THE TASK | The span to repeat in the listing below runs from the line containing "With SCAN, we obtain for ZrHfNi4Si4" to the line containing "With DFT (LDA), we obtain for Mo2WC3", inclusive. Repeat it exactly, and only it.

RECORDS FOR THIS TASK |
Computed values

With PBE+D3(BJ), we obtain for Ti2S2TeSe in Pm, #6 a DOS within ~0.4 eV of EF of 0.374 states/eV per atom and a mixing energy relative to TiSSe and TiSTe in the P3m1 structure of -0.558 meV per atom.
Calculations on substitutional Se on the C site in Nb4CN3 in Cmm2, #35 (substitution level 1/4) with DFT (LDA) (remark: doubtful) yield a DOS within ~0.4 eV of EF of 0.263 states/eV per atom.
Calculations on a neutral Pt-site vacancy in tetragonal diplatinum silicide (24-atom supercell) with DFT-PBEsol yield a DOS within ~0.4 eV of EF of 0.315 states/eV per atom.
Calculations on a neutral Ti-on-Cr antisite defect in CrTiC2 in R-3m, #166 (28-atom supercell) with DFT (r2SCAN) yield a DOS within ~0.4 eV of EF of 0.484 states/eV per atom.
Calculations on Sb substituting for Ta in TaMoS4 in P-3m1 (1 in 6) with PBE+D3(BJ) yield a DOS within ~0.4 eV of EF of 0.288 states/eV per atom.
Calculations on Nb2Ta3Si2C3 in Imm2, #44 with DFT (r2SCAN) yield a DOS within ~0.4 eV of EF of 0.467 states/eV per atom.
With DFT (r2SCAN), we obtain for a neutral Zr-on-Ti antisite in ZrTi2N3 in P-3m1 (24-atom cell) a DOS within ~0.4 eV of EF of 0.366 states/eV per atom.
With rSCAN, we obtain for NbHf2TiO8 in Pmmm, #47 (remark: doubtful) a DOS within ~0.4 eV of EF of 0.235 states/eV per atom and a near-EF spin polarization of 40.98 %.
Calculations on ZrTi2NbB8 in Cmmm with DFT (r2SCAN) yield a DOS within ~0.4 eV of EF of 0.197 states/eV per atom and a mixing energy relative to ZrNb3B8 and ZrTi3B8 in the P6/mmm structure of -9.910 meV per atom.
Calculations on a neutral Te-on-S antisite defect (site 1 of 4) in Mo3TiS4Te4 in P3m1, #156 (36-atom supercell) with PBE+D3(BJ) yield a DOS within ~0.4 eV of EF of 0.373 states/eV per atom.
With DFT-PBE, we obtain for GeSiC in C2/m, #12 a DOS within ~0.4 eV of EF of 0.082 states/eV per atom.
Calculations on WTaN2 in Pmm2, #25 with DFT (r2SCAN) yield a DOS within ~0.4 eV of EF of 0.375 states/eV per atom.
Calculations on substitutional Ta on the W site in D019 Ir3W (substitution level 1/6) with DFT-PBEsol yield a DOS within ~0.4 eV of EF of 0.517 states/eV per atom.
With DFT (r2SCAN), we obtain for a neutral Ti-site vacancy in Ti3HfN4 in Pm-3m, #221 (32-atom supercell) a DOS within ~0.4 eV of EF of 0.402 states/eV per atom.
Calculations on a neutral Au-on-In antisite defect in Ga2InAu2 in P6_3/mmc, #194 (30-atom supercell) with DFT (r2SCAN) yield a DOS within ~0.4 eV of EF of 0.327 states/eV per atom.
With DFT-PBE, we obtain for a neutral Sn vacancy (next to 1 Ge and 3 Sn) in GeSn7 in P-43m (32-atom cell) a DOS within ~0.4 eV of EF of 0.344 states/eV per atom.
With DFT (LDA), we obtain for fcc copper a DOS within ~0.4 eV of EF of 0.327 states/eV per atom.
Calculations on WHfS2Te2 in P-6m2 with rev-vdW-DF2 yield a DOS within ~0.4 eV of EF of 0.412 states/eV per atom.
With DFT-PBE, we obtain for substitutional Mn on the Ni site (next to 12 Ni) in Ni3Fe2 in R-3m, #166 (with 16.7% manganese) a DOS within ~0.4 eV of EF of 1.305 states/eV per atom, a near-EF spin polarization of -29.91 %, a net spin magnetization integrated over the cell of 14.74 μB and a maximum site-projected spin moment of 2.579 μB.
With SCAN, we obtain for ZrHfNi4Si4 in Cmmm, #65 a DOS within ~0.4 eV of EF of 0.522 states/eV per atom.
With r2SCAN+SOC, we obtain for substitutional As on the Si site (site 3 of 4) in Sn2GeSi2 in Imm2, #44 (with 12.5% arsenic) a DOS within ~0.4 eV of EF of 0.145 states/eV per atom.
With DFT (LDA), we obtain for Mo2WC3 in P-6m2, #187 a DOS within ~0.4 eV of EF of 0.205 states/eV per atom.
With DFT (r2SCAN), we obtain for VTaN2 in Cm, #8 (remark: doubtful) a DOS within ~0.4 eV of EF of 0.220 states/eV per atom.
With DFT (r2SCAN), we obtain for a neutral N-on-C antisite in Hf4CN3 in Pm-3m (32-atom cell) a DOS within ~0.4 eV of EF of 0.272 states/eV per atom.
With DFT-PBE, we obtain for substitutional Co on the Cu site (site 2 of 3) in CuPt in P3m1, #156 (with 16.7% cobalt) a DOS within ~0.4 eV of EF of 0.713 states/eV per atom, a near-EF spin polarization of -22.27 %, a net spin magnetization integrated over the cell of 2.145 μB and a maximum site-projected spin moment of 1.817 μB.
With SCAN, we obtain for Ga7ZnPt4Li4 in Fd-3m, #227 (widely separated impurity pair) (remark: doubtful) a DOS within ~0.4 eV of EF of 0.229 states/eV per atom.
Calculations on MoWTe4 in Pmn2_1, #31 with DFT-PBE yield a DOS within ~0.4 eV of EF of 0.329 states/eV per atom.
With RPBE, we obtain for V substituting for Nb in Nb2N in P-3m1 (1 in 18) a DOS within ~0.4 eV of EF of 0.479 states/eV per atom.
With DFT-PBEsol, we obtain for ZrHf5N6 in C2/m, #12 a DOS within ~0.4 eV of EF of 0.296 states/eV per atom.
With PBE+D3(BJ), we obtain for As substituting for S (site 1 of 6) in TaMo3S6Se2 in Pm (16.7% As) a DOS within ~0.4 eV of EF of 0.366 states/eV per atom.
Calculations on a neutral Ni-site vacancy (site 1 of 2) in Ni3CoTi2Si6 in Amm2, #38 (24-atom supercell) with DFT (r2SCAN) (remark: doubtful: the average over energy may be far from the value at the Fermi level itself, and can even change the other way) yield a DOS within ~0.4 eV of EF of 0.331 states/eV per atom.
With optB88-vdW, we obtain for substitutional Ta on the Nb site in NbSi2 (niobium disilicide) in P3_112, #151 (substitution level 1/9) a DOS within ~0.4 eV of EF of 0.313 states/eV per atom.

---

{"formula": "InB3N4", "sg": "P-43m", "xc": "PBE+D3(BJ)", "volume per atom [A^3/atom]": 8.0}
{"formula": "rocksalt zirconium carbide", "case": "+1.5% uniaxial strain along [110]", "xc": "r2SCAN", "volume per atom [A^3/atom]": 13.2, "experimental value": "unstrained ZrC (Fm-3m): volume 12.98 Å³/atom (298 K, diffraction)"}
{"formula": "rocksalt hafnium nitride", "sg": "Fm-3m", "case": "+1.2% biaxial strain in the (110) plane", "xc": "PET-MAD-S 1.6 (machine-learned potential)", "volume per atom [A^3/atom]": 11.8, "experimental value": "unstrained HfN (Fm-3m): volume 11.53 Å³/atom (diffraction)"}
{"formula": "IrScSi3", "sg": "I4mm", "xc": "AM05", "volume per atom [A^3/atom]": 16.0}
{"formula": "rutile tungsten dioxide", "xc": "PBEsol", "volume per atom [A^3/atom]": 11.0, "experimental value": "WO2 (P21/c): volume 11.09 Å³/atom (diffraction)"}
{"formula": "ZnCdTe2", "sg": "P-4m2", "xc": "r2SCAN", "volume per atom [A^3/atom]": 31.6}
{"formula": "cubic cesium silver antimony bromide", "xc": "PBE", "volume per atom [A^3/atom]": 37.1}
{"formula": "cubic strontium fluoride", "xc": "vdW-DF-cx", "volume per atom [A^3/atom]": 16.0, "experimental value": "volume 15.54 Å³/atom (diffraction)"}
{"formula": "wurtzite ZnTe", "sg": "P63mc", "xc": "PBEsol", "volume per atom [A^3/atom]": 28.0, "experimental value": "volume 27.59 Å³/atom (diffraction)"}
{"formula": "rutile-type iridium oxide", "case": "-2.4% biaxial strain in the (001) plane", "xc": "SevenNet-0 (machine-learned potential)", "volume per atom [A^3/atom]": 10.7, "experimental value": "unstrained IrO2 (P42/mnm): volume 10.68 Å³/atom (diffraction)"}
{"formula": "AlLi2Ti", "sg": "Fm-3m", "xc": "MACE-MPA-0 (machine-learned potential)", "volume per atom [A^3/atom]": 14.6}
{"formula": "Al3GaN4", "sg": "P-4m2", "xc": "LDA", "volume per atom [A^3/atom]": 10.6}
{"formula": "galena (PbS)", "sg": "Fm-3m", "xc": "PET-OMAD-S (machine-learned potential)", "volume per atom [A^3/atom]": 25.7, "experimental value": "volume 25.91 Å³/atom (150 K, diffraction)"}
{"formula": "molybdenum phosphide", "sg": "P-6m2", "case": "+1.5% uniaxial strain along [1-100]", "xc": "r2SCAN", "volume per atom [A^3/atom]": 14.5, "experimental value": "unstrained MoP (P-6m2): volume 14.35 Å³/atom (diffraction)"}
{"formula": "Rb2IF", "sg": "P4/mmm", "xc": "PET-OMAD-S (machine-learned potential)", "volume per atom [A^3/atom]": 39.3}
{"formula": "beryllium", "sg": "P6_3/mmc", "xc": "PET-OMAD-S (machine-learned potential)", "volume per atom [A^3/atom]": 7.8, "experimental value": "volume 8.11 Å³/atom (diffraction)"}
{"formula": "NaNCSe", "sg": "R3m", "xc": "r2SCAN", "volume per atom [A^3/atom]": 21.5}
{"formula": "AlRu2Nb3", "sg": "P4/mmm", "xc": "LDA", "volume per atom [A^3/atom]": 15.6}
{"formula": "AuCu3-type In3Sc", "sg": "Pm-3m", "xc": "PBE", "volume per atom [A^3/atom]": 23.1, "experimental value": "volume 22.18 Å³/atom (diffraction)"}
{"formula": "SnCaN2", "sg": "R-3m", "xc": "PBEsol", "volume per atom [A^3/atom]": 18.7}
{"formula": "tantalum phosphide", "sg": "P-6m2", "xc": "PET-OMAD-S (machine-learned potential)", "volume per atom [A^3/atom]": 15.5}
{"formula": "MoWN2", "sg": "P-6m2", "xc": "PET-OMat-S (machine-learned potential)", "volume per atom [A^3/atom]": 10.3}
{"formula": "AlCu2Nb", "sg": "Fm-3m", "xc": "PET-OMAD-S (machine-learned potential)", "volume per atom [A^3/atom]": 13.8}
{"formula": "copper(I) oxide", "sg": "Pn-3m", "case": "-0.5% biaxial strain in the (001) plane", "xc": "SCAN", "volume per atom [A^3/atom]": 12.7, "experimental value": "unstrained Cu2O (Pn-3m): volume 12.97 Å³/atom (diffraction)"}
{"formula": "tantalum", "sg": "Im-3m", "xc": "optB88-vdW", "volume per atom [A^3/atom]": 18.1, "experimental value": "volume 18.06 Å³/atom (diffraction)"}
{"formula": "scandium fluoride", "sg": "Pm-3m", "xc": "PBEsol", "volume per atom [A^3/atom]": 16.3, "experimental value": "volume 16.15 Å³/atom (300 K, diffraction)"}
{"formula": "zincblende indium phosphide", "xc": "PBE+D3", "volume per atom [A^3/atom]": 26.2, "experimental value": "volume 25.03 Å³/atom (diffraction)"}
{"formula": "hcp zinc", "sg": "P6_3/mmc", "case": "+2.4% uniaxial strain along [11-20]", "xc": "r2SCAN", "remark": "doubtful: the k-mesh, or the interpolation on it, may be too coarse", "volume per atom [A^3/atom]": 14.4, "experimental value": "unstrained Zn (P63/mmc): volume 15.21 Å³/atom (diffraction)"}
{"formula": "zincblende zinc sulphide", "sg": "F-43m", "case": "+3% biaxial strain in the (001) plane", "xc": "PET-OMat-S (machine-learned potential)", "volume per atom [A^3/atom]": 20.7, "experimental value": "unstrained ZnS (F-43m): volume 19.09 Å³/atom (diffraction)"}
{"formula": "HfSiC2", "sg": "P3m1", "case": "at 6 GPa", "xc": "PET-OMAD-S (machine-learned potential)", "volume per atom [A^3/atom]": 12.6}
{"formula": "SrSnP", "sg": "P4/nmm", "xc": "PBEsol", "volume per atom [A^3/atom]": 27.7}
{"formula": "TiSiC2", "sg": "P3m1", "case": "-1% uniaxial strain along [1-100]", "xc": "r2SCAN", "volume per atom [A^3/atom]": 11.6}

SOLUTION TO THE PROBLEM |
With SCAN, we obtain for ZrHfNi4Si4 in Cmmm, #65 a DOS within ~0.4 eV of EF of 0.522 states/eV per atom.
With r2SCAN+SOC, we obtain for substitutional As on the Si site (site 3 of 4) in Sn2GeSi2 in Imm2, #44 (with 12.5% arsenic) a DOS within ~0.4 eV of EF of 0.145 states/eV per atom.
With DFT (LDA), we obtain for Mo2WC3 in P-6m2, #187 a DOS within ~0.4 eV of EF of 0.205 states/eV per atom.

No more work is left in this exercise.